Virginia’s Attorney General Asked to Investigate Apparent Refusal of Police to Investigate Union Harassment
Workers reported windows smashed, nails in driveways, and threatening letters, while local police turn a blind eye
Dublin, Virginia (March 13, 2008) – The National Right to Work Legal Defense Foundation today called on the Virginia Attorney General to investigate “ethical and professional breaches” by local police who actually chastised non-striking workers for exercising their constitutionally protected Right to Work rather than investigate the ongoing union harassment and property destruction they face.
A group of Pulaski County Volvo workers contacted the Foundation for help late last week after suffering a variety of retaliation tactics simply for showing up for work to support their families during a United Auto Workers (UAW) strike.
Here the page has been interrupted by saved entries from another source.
Calculated properties

Formula & Space group & Case & Theory & Remark & Result \\
\hline
Zr2TaB6 (zirconium tantalum boride) & P6/mmm & - & SevenNet-0 (machine-learned potential) & - & bulk modulus 268 GPa \\
VZnBr4 (vanadium zinc bromide) & C2/m & - & rVV10 & not the ground state & enthalpy of formation -1.09 eV per atom \\
TiP2O6F2 & P-3 & - & r2SCAN+D3(BJ) & - & calculated lowest direct bandgap 3.675 eV \\
Mg6TiO8 & Fm-3m & -0.75% uniaxial strain along [001] & SevenNet-0 (machine-learned potential) & - & energy relative to the unstrained structure 0.271 meV per atom; stress along the uniaxial loading direction (positive for tension) -1.125 GPa \\
V4C3 (vanadium carbide) & C2/m & - & PET-MAD-S 1.6 (machine-learned potential) & - & enthalpy of formation -0.60 eV per atom \\
intermetallic Y3Au2Ga & P4/mmm & - & DFT (r2SCAN) & - & phonon-limited basal-plane resistivity at 300 K 37.69 uOhm cm; ρ_ph(300 K) along c 48.28 uOhm cm; total EPC strength λ 0.529; electron mean free path (EMFP) at 300 K 4.460 nm \\
intermetallic Be5Co & F-43m & - & DFT (PBEsol) & - & total EPC strength λ 0.405; electron mean free path (EMFP) at 300 K 6.031 nm \\
In2Ga2AlN5 & R3m & - & DFT (r2SCAN) & - & enthalpy of formation -0.52 eV per atom \\
MgPb3Sn2S6 (magnesium lead tin sulfide) & P3m1 & - & DFT (PBEsol) & - & enthalpy of formation -0.66 eV per atom \\
BaAuIn2Ge & I4mm & - & DFT (LDA) & - & calculated E_gap 0.00 eV \\
intermetallic MnNi7 & Fm-3m & - & hybrid DFT (HSE06) & - & density of states within about 0.2 eV of the Fermi energy 0.361 states/eV per atom; near-E_F spin polarization -31.30 %; max. atomic spin moment m_s 3.924 μ_B \\
MgCdZn4Se6 (magnesium cadmium zinc selenide) & Pmm2 & - & PET-OMat-S+D3(BJ) (machine-learned potential) & - & lowest Γ-point phonon frequency excluding acoustic modes (imaginary reported as negative) 34.60 cm^-1; κ_l,avg (300 K) 6.559 W/(m·K); isotopically pure lattice thermal conductivity κ_pure at 300 K, averaged over x, y and z 6.772 W/(m·K) \\
HgSnSe (mercury tin selenide) & Cmme & +1% biaxial strain parallel to (001) & rVV10 & - & atomic volume 29.0 Å³/atom \\
TlGa2Al3As6 (thallium gallium aluminum arsenide) & P3m1 & - & DFT (PBEsol) & - & elastic stiffness c44 27.50 GPa; ν_H 0.278; longitudinal sound velocity v_l (polycrystalline) 4.656 km/s; transverse sound velocity v_t of the polycrystalline aggregate 2.583 km/s; Debye characteristic temperature from elastic data 297.1 K \\
α-Co & P63/mmc & +3% [1-100]/[0001] shear strain & DFT (r2SCAN) & without LO-TO splitting & top zone-centre optical mode 127 cm^-1 \\
Pt & P63/mmc & - & LDA+SOC & - & lowest Γ-point phonon frequency excluding acoustic modes (imaginary reported as negative) 35.41 cm^-1 \\
YNi3Cu2 & P6/mmm & - & HISS & - & density of states within about 0.2 eV of the Fermi energy 0.368 states/eV per atom \\
NaAgO2 & C2/c & - & hybrid DFT (HSE06) & - & calculated E_gap 2.83 eV \\
YSbO4 & I41/a & - & DFT (PBEsol) & - & atomic volume 12.4 Å³/atom \\
intermetallic HfAuZn & P-6m2 & - & DFT (LDA) & - & atomic volume 16.5 Å³/atom \\
TaPd3 & Pmmn & - & EAM (force field) & - & lowest Γ-point phonon frequency excluding acoustic modes (imaginary reported as negative) 11.06 cm^-1 \\
intermetallic LaAgPt2Al2 & Cccm & - & PET-OMat-S (machine-learned potential) & - & atomic volume 19.1 Å³/atom \\
intermetallic InAlSn2 & P4/mmm & - & hybrid DFT (HSE06) & - & calculated E_gap 0.00 eV \\
Al2Si (aluminum silicide) & P4/nmm & - & vdW-DF3-opt1 & - & density of states within about 0.2 eV of the Fermi energy 0.406 states/eV per atom \\
PtWS2Se2 & C2/m & - & DFT (LDA) & - & density of states within about 0.4 eV of the Fermi energy 0.395 states/eV per atom \\
SrGaN & P4/nmm & -3% uniaxial strain along [100] & rev-vdW-DF2 & - & atomic volume 18.4 Å³/atom \\
Cs2TiSe3 (cesium titanium selenide) & Cmcm & under biaxial strain of +2% in the (010) plane, other dimensions fixed & hybrid DFT (HSE06) & - & calculated lowest direct bandgap 2.027 eV; energy relative to the unstrained structure 4.235 meV per atom; mean biaxial stress (tension positive) 0.910 GPa \\
Y2Co2RhGe (yttrium cobalt rhodium germanide) & C2/m & - & DFT (r2SCAN) & - & volumetric mass density 8.032 g/cc; average nearest-neighbor distance 2.606 Å; unit cell dimension a 8.281 Å; lattice parameter b 5.270 Å; c-axis length 5.171 Å; cell angle beta (conventional cell) 120.3 degrees \\
RbRhTe2 & P-3m1 & - & TASK & - & calculated E_gap 1.11 eV \\
Ge3C & R3m & - & PET-OMat-S (machine-learned potential) & - & elastic stiffness c44 50.53 GPa; ν_H 0.259; empirically predicted hardness H_V 7.076 GPa; longitudinal sound velocity v_l (polycrystalline) 5.159 km/s; transverse sound velocity v_t of the polycrystalline aggregate 2.942 km/s; Debye characteristic temperature from elastic data 374.0 K \\
LuAl2N3 & Imm2 & - & AM05 & - & atomic volume 12.2 Å³/atom \\
Zr3O2S & P63/mmc & lattice parameters set to Zr3C2S values & revTPSS & - & density of states within about 0.4 eV of the Fermi energy 0.563 states/eV per atom \\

Employees have been targeted with smashed windows, derogatory signs, cut tires, nails in their driveways, sugar in their gas tanks, and more. Driving into work, as documented by local media reports, employees also had to pass a coffin labeled “all scabs welcome here,” as well as endure picketers spitting on their cars, making obscene and sexual gestures at them, and racist and sexist slurs.
Despite this, at least one employee claims that a police officer, who apparently had family or friends in the UAW union, refused to file a police report and instead publicly lectured her for “crossing the picket line” when she reported an alleged crime perpetrated by union operatives.
Foundation Staff Attorney Derek Poteet wrote to Attorney General Robert McDonnell: “...law enforcement officers have claimed to have no evidence that union members are involved. However, I have learned that law enforcement officers have, in some instances, actually caught the perpetrators only to release them with a warning, without further investigation or fingerprinting… [This is] a ‘catch and release’ attitude toward union violence.”
He continued: “If no action is taken, those who committed these crimes will have succeeded in making an example to thwart others from exercising their constitutionally protected Right to Work in the future, perceiving that the law will not protect them.”
The National Right to Work Foundation has come to the aid of many victims of union intimidation and violence, including victims of UAW harassment in Winchester, Virginia. The Foundation helped Vietnamese immigrant Schucheng Huang after union militants vandalized her car with paint, smashed her car windows, and placed a severed, bloody cow's head on the hood of her car. Huang and other victims of union violence won an undisclosed monetary settlement in 2001.